CfP: Hidden Worlds: Histories of Disability Things and Material Culture
We are inviting submissions for a hybrid (online and
in-person) workshop Hidden Worlds: Histories of Disability Things and
Material Culture, taking place in September 2023. Abstracts are due May 1
2023.
Hidden Worlds:
Histories of Disability Things and Material Culture
For over two decades, historians of disability have
called for greater engagement with material culture (Katherine Ott, David
Serlin, and Stephen Mihm). Responding to this call, they have extensively
examined prosthetics and wheelchairs, focusing on the processes of
rehabilitation and design. Recently, the Crip Technoscience Manifesto (Aimi
Hamraie and Kelly Fritsch) has encouraged historians to consider how disabled
people have played more active roles in hacking, tinkering and re-purposing the
material artifacts that have animated their everyday lives. The focus on
disability things (Katherine Ott) is a strategic attempt to centre how users
lived with these ‘things’ and to broaden what historians usually consider as
technologies. We want to encourage papers to think critically about the
artefacts that have constituted the everyday lives of disabled people, and to
explore conventional disability technologies in new and creative ways.
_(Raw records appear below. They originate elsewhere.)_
* CoPt9Sn2 [P4/mmm, #123]: r²SCAN sizes of spin moments (with spin-orbit coupling, Co) 2.43 μB
* SrYAuS3 [P21/m]: r²SCAN energy of formation -1.79 eV/atom
* ScRuAl [Pnma, #62]: r²SCAN mean Bader charge (Sc) 1.54 e, mean Bader charge (Ru) -3.02 e, mean Bader charge (Al) 1.48 e
* Co3Al [Cmcm, #63]: r²SCAN shear modulus 105 GPa, Young's modulus 263 GPa, Poisson ratio 0.25, density 7.44 g/cm³, hydrostatic bulk modulus 178 GPa, universal anisotropy index 1.1
* PdPtAl2 [P21, #4]: r²SCAN shear modulus 81.4 GPa, Young's modulus 213 GPa, Poisson ratio 0.31, density 10.2 g/cm³, hydrostatic bulk modulus 185 GPa, universal anisotropy index 0.02
* HfZrMnRu [P4mm]: r²SCAN energy of formation -0.38 eV/atom
* Y2Au3Zn9 [Cmcm]: r²SCAN states at the Fermi level 0.43 per eV per atom
* RbCdGeP2 [P-1]: r2SCAN+rVV10 energy above hull 0.0 meV/atom, cohesive energy 3.02 eV/atom, density 4.32 g/cm³
* Ba2PdZnAl6 [R-3m, #166]: r²SCAN field gradient Vzz (Ba) -10.6 ×10²¹ V/m², field gradient's asymmetry (Ba) 0.00, quadrupole coupling size (Ba) 60.3 MHz, highest NQR line (Ba) 30.2 MHz, field gradient Vzz (Pd) 0.44 ×10²¹ V/m², field gradient's asymmetry (Pd) 0.00
* thortveitite (Sc2Si2O7) [C2/m]: r²SCAN mean Bader basin volume (Sc) 8.8 Å³, mean Bader basin volume (Si) 2.7 Å³, mean Bader basin volume (O) 14.8 Å³
* LiCa2Al [Fm-3m]: r²SCAN energy of formation -0.17 eV/atom
* La3MgIr2 [Ibam, #72]: r²SCAN mean Bader charge (La) 1.27 e, mean Bader charge (Mg) 1.08 e, mean Bader charge (Ir) -2.45 e
* ScPdSi2 [Cmcm, #63]: r²SCAN mean Bader charge (Sc) 1.59 e, mean Bader charge (Pd) -1.34 e, mean Bader charge (Si) -0.13 e
* ScTaPt4 [C2/m, #12]: r²SCAN computed band gap 0.00 eV
* C14H18N2O5 [P-1]: r2SCAN+rVV10 distance to the next valence band 0.00 eV
* Fr2In2As2O [C2/m, #12]: r2SCAN+rVV10 computed band gap 1.17 eV
* Y2Cu3Si [Fmmm, #69]: r²SCAN energy of formation -0.45 eV/atom
* CeMgSn [Pnma, #62]: r²SCAN mean Bader charge (Ce) 1.19 e, mean Bader charge (Mg) 1.37 e, mean Bader charge (Sn) -2.56 e
* ordered Rb1.5Na0.5RuO4 [P-3m1, #164]: r²SCAN distance to the next valence band of its spin 0.00 eV
* SrLaAuSe3 [Pnma, #62]: r2SCAN+rVV10 computed band gap 1.62 eV
* PbAlRuO6 [P-31c, #163]: r2SCAN shifted to the HSE06 gap refractive index at long wavelengths 2.70, electronic permittivity 7.30, refractive index at 589 nm 3.50, birefringence at long wavelengths 0.107, birefringence at 589 nm 0.113, onset of direct absorption at 1 per μm 2.03 eV
* K3CoRh2Se6 [C2/m, #12]: r²SCAN mean electron mass 0.43 m_e
* NaMg4Os2H13 [P63/mmc, #194]: r²SCAN electron mass (in the ab plane) 0.94 m_e, electron mass (along c) 0.96 m_e
* La2In3Ga [Fmmm]: r²SCAN states at the Fermi level 0.46 per eV per atom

| Compound | Symmetry | System | Method | Remark | Formation energy [eV per atom] | lab value |
|---|---|---|---|---|---|---|
| Pb5Se3Te2 | Immm, #71 | - | PET-OMat-S (machine-learned potential) | - | -0.49 | - |
| CaZr2TeO8 | Cmmm, #65 | - | DFT-PBEsol | - | -2.63 | - |
| Cd2Hg4S3Se3 | Cm, #8 | - | AM05 | - | -0.38 | - |
| Sr3SnGe2F18 | R32, #155 | - | hybrid DFT (HSE06) | - | -3.20 | - |
| V4Co3Os | Im-3m, #229 | - | OFR2 | doubtful: it includes the strain energy of another functional's geometry | -0.20 | - |
| Fe2Co2Pd4AsP3 | Fmm2, #42 | - | MACE-MPA-0 (machine-learned potential) | - | -0.51 | - |
| Zr6N | P-31m, #162 | - | PET-OMat-S (machine-learned potential) | - | -0.54 | - |
| Hf10ZrTiSn4Ge2 | Imm2, #44 | - | SevenNet-0 (machine-learned potential) | - | -0.47 | - |
| W2STe3 | Pm, #6 | 2D sheet, number of layers: 1 | rev-vdW-DF2 | - | -0.20 | - |
| Li2OsCl6 | R-3, #148 | - | TM | doubtful: it includes the strain energy of another functional's geometry | -1.15 | - |
| VPt8 | I4/mmm | - | r2SCAN+rVV10 | - | -0.30 | - |
| HfZr3Se4H8 | R3m, #160 | - | DFT (r2SCAN) | - | -0.91 | - |
| BaSrAgSbO6 | I-4 | - | hybrid DFT (HSE06) | - | -1.67 | - |
| Ba6AlGa3Ge2Si2 | P1, #1 | - | DFT (r2SCAN) | - | -0.60 | - |
| CsRb2I3Br6 | C2/m | - | PBEsol+D3(BJ) | doubtful: it includes the strain energy of another functional's geometry | -1.58 | - |
| Ag4Cu | I4/m, #87 | - | DFT (LDA) | doubtful: it includes the strain energy of another functional's geometry | 0.09 | - |
| Cs5AuAs2 | R-3m, #166 | - | DFT-PBEsol | - | -0.42 | - |
| ZrPtSe2Te2 | Cm, #8 | 2D sheet, number of layers: 1 | DFT (LDA) | doubtful: it includes the strain energy of another functional's geometry | -0.65 | - |
| Ca3Mg4La | P4/mmm, #123 | - | DFT (r2SCAN) | - | -0.08 | - |
| MgHgZn2S4 | R3m, #160 | - | hybrid DFT (HSE06) | - | -0.92 | - |
| In3Se4 | R-3m | - | r2SCAN+D3(BJ) | - | -0.66 | - |
| Mn2Fe2Ni3 | I4mm | - | MACE-MPA-0 (machine-learned potential) | - | -0.01 | - |
| La2AgCu | Pmn21 | - | DFT-PBEsol | - | -0.17 | - |
| Cs2CuAuCl6 | I4/mmm, #139 | - | PBEsol+D3(BJ) | - | -1.35 | - |
| HfNb2Si2 | P4/mbm, #127 | - | DFT (LDA) | doubtful: it includes the strain energy of another functional's geometry | -0.79 | - |
| Ba2Mg6Sn3 | P-62m, #189 | - | DFT (r2SCAN) | - | -0.43 | - |
| ZnCdSn2S2Cl4 | C2/m, #12 | - | r2SCAN+rVV10 | - | -1.07 | - |
| La2Sb | P4/nmm, #129 | - | PET-OMat-S (machine-learned potential) | - | -0.87 | La2Sb (I4/mmm): formation enthalpy -293.8 kJ/mol (300 K, direct-reaction isoperibol calorimetry) |
| Sc3TiNi3Pd | C2/c, #15 | - | PET-OMat-S (machine-learned potential) | - | -0.52 | - |
| Y2PtAg | P4/mmm, #123 | - | r2SCAN+SOC | - | -0.82 | - |
| CsKPdH2 | I4mm, #107 | - | DFT (LDA) | doubtful: it includes the strain energy of another functional's geometry | -0.28 | - |
| Hf2FeIr2CuGa2 | P-4m2, #115 | - | MACE-MPA-0 (machine-learned potential) | - | -0.57 | - |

{"compound": "TiNi2Te3", "space_group": "P21/m", "system": "Zr substituting for Ti, 1 in 4", "method": "rev-vdW-DF2", "remark": "doubtful: it includes the strain energy of another functional's geometry", "ΔE_sub [eV]": -0.42}
{"compound": "magnesium heptaboride (MgB7)", "space_group": "No. 12", "system": "substitutional Cd impurity at the B site (CdB) (site 2 of 5), 1/56 substitution", "method": "GGA-PBEsol", "ΔE_sub [eV]": 6.20}
{"compound": "Hf3TaFe4", "space_group": "P4/mmm", "system": "(110) surface, 10.9 Å film", "method": "GGA-PBEsol", "vacuum work function [eV]": 4.42}
{"compound": "Pb3ZnSTeSe2", "space_group": "Amm2", "method": "GGA-PBEsol", "remark": "doubtful: the gap is so narrow that the bands may be inverted", "hole eff. mass (directional harmonic avg.) [mₑ]": 0.208}
{"compound": "zirconium triselenide (ZrSe3)", "space_group": "No. 11", "system": "substitutional Ni impurity at the Se site (NiSe) (site 2 of 3), 1/24 substitution", "method": "r²SCAN", "remark": "doubtful: it includes the strain energy of another functional's geometry", "ΔE_sub [eV]": 1.03}
{"compound": "Co3Cu5(11-20)", "space_group": "No. 166", "system": "4.9 Å thick film", "method": "r²SCAN", "vacuum work function [eV]": 4.40}
{"compound": "ordered Zr0.6Ti0.4N(001)", "space_group": "No. 139", "system": "11.1 Å thick film", "method": "PBEsol+DMFT", "largest persistent d-electron local moment in the paramagnet [μ_B]": 0.163, "largest instantaneous d-shell moment m_inst [μ_B]": 1.468, "m*/m_band": 1.178}
{"compound": "thallous triiodide (TlI3)", "space_group": "No. 62", "system": "(001) facet, 19.1 Å thick film", "method": "optPBE-vdW", "remark": "doubtful: it includes the strain energy of another functional's geometry", "surface energy σ [J/m2]": 0.18}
First-principles data

We ran r2SCAN on the point defect Y_Co (q = 0) (site 5 of 5) in Co9 Y1 Zr2 (space group R3m, #160) (36-atom cell, from the pure elements) (remark: doubtful) and found that its defect formation energy is 2.52 eV. We ran r2SCAN+rVV10 on the point defect Va_In (q = 0) (site 3 of 3) in Al2 In3 P4 Sb1 (space group Cm, #8) (30-atom cell, from the pure elements) and found that its defect formation energy is 4.36 eV. We ran r2SCAN on the point defect Va_O (q = 0) (site 2 of 2) in Mg1 O2 Zn1 (space group Pmc21, #26) (32-atom cell, from the pure elements) and found that its defect formation energy is 5.26 eV. When the point defect Va_F (q = 0) (site 1 of 4) in F6 In1 Ti1 Tl1 (space group Cm, #8) (36-atom cell, from the pure elements) is calculated with r2SCAN, the defect formation energy is 5.04 eV.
DFT results

When Si0.69Ti0.13B0.11Al0.07O1.91 glass is calculated with r2SCAN with HSE06's shift (remark: a learned potential made the glass), the computed Tauc gap is 4.778 eV and the refractive index at 633 nm is 1.578.
We ran r2SCAN with HSE06's shift on Si0.57Al0.34Y0.09O1.785 glass (remark: a learned potential made the glass) and found that its computed Tauc gap is 6.535 eV and its refractive index at 633 nm is 1.591.
We ran r2SCAN with HSE06's shift on Ga0.19Ge0.24Te0.57 glass (remark: a learned potential made the glass; this method failed a lab check: Tauc gap, between like materials) and found that its computed Tauc gap is 0.681 eV.
When Hf0.85Zr0.15Ox glass is calculated with r2SCAN with HSE06's shift (remark: a learned potential made the glass), the computed Tauc gap is 5.323 eV and the refractive index at 633 nm is 2.108.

Topics may address, but need not be limited to, the
following broad themes:
- Tinkering architecture to build accessible worlds
- Assistive and Health Technologies (including resistance and
non-use)
- Re-purposed/modified mundane artefacts (anything from beds to
Tupperware)
- Improvised, bespoke solutions
- Tacit and embodied knowledge
- Negotiations, power and social hierarchies
- Diverse roles of disabled people throughout a technology’s life
cycle.
Practical Details
Titles and abstracts (300 words maximum) as well as
general queries should be addressed to Neil Pemberton and Beck Heslop by May 1 2023. Accommodation and travel costs for invited participants will be
covered by the organisers.
We are committed to making this event as accessible as
possible and welcome any suggestions for how we might achieve this.
The hybrid workshop will be based at the University of
Manchester (UK) on Wed 13th-15th September 2023.